*Instructions to follow*.
Answer these from the email below about a new .insn directive for x86:
1. On what date was the message from Jan Beulich to Binutils sent?
2. Which two other architectures does the quoted passage name as already having such a directive?
3. In what form is the proposal given?

*Selected text*.
━━━━━━━━━━━━━━━━

Re: [RFC] x86: proposal for a new .insn directive

public inbox for binutils@sourceware.org
 help / color / mirror / Atom feed

From: Jan Beulich <jbeulich@suse.com>
To: Binutils <binutils@sourceware.org>
Cc: "H.J. Lu" <hjl.tools@gmail.com>,
	"Jiang, Haochen" <haochen.jiang@intel.com>
Subject: Re: [RFC] x86: proposal for a new .insn directive
Date: Fri, 3 Feb 2023 12:39:40 +0100	[thread overview]
Message-ID: <05989195-cca9-f334-4287-a1bdbadf0352@suse.com> (raw)
In-Reply-To: <7166b647-c3a3-6103-c4d2-7c59a1520518@suse.com>

On 13.01.2023 12:58, Jan Beulich via Binutils wrote:
> certain other architectures (Arm, RISC-V) have such, and x86 would imo
> benefit from such even more: It is notoriously difficult to encode new
> insns with operands which a certain version of gas doesn't support yet.
> This is in particular related to the building of the ModR/M and SIB
> bytes as well the VEX/XOP/EVEX prefixes.
> 
> I would appreciate feedback on the proposal (in form of an assembly
> source file, providing examples at the same time). Besides pointing
> out issues / oversights, thoughts on the various TBDs would be helpful.

━━━━━━━━━━━━━━━━

*Supplied data*.
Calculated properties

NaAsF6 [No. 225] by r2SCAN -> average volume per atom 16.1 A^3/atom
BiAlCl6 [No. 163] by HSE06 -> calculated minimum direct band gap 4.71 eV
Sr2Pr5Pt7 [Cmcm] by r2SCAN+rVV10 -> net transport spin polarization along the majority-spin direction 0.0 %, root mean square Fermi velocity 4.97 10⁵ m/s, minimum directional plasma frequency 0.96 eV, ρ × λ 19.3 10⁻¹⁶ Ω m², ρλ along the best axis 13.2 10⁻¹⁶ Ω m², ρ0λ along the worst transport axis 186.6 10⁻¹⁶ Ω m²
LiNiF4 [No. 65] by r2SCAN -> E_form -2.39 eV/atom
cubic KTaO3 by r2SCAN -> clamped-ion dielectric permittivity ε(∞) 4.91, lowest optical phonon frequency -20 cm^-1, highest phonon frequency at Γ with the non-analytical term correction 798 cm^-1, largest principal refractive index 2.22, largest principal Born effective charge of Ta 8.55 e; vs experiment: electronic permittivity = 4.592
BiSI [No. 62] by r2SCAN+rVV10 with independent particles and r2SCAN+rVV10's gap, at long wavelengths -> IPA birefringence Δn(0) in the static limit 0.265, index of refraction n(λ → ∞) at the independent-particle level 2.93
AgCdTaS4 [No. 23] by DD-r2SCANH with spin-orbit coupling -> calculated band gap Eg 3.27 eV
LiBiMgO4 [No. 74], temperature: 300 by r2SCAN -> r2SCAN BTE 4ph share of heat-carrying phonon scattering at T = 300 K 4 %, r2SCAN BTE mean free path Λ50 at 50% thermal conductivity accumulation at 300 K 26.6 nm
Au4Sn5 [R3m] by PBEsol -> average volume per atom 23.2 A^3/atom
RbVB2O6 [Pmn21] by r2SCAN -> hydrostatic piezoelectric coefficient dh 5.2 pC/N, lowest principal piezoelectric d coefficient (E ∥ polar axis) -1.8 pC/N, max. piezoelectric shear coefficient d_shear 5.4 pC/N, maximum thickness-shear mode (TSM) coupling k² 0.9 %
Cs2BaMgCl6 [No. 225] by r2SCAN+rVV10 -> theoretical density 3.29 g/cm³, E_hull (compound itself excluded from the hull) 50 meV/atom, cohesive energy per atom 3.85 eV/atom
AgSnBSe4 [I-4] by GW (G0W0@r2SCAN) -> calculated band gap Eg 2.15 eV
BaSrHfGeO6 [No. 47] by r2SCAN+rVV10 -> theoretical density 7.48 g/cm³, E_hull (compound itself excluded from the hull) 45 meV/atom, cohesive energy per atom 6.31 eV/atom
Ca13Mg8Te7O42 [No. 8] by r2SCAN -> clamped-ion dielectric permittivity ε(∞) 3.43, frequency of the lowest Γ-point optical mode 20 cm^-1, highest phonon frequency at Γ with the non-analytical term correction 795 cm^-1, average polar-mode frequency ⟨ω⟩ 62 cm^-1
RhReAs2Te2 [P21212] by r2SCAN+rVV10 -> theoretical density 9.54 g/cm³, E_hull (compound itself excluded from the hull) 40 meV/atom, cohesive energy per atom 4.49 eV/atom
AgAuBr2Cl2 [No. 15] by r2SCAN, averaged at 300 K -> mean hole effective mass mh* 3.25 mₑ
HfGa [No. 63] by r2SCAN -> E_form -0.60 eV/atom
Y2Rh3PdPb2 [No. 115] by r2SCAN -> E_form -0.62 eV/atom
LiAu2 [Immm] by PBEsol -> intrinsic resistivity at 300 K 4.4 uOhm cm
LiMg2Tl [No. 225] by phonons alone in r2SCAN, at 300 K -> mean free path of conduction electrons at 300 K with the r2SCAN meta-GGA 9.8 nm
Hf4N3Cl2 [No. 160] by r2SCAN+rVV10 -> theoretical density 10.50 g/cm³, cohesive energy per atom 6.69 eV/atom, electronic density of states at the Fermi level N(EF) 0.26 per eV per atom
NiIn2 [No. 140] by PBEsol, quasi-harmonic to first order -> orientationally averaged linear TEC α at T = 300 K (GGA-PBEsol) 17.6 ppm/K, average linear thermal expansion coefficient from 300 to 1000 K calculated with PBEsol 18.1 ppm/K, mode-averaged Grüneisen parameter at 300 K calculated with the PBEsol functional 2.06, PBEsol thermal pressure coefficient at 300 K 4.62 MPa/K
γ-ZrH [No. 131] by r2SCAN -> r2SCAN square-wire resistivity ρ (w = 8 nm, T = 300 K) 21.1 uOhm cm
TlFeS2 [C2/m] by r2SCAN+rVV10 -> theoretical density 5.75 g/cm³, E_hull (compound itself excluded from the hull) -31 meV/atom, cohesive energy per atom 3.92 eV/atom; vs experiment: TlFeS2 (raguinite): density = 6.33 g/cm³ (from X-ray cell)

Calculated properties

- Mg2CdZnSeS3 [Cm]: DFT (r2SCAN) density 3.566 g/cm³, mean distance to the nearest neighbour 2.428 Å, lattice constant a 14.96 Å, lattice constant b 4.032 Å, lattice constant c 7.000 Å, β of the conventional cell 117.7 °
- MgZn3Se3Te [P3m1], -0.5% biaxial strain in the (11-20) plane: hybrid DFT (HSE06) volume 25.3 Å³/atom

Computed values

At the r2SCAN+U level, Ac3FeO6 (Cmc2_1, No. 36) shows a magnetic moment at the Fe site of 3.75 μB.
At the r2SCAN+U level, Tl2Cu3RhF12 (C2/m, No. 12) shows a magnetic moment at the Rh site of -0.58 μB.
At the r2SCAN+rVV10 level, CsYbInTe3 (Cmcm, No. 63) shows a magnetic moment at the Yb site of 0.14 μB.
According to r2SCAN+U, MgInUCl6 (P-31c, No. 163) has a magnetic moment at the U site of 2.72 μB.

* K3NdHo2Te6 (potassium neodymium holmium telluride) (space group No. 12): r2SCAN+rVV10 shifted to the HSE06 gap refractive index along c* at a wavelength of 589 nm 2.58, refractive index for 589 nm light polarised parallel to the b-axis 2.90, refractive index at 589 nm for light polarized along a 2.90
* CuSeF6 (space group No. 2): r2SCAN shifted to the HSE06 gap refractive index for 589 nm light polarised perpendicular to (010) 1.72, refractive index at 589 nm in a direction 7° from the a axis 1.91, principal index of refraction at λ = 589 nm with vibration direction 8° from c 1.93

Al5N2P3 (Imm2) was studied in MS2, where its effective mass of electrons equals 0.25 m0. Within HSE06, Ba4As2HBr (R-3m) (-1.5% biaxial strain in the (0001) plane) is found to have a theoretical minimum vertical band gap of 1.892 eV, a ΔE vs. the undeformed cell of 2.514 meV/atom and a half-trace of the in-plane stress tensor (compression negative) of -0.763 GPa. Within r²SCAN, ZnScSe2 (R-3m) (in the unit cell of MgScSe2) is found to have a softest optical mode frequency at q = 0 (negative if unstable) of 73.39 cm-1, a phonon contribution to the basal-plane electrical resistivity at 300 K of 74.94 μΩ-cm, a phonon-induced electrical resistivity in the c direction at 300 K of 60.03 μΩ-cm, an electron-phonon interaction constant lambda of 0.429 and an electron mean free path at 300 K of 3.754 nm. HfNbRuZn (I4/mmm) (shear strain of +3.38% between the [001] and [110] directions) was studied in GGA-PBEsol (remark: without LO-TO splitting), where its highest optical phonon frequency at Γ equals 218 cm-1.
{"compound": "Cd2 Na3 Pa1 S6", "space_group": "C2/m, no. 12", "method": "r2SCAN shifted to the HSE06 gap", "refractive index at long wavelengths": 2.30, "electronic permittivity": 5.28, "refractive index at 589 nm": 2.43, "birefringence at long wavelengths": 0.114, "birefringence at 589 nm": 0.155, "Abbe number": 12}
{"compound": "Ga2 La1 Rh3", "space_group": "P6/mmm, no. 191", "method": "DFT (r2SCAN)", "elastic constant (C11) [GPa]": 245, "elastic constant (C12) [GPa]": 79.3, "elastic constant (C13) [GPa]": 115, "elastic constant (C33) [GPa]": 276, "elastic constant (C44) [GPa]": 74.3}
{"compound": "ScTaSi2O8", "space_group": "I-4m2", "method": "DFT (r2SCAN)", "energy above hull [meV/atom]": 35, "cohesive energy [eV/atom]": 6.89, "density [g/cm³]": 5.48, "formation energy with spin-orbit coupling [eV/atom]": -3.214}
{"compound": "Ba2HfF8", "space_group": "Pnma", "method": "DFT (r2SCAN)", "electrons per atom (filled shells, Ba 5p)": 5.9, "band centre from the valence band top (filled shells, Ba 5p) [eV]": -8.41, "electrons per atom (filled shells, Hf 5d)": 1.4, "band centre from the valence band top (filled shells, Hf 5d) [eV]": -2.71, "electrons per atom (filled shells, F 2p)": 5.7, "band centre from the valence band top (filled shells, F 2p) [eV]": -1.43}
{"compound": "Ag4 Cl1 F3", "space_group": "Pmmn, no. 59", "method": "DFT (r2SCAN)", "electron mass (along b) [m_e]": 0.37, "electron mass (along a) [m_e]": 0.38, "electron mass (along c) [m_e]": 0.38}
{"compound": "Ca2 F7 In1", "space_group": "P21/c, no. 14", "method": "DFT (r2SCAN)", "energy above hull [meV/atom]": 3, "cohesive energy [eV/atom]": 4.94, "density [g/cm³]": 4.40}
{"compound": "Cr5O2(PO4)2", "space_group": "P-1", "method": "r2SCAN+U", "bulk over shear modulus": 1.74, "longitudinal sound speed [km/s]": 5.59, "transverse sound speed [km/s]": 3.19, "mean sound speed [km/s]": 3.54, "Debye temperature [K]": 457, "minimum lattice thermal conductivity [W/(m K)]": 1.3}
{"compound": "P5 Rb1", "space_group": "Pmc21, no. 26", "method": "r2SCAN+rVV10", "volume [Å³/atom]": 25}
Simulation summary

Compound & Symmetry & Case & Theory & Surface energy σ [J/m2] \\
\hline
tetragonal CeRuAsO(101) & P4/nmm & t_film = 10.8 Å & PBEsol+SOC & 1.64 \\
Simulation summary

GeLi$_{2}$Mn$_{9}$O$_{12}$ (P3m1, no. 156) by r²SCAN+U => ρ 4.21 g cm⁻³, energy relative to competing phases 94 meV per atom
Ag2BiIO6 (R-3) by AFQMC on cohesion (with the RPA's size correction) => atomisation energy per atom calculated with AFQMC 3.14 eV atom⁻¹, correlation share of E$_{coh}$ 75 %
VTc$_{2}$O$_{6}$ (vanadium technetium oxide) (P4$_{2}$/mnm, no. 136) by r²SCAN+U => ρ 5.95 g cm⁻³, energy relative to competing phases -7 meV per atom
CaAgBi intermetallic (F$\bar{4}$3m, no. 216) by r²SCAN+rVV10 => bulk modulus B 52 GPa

━━━━━━━━━━━━━━━━

*Answer to this task*.
1. Fri, 3 Feb 2023
2. Arm and RISC-V
3. An assembly source file, providing examples at the same time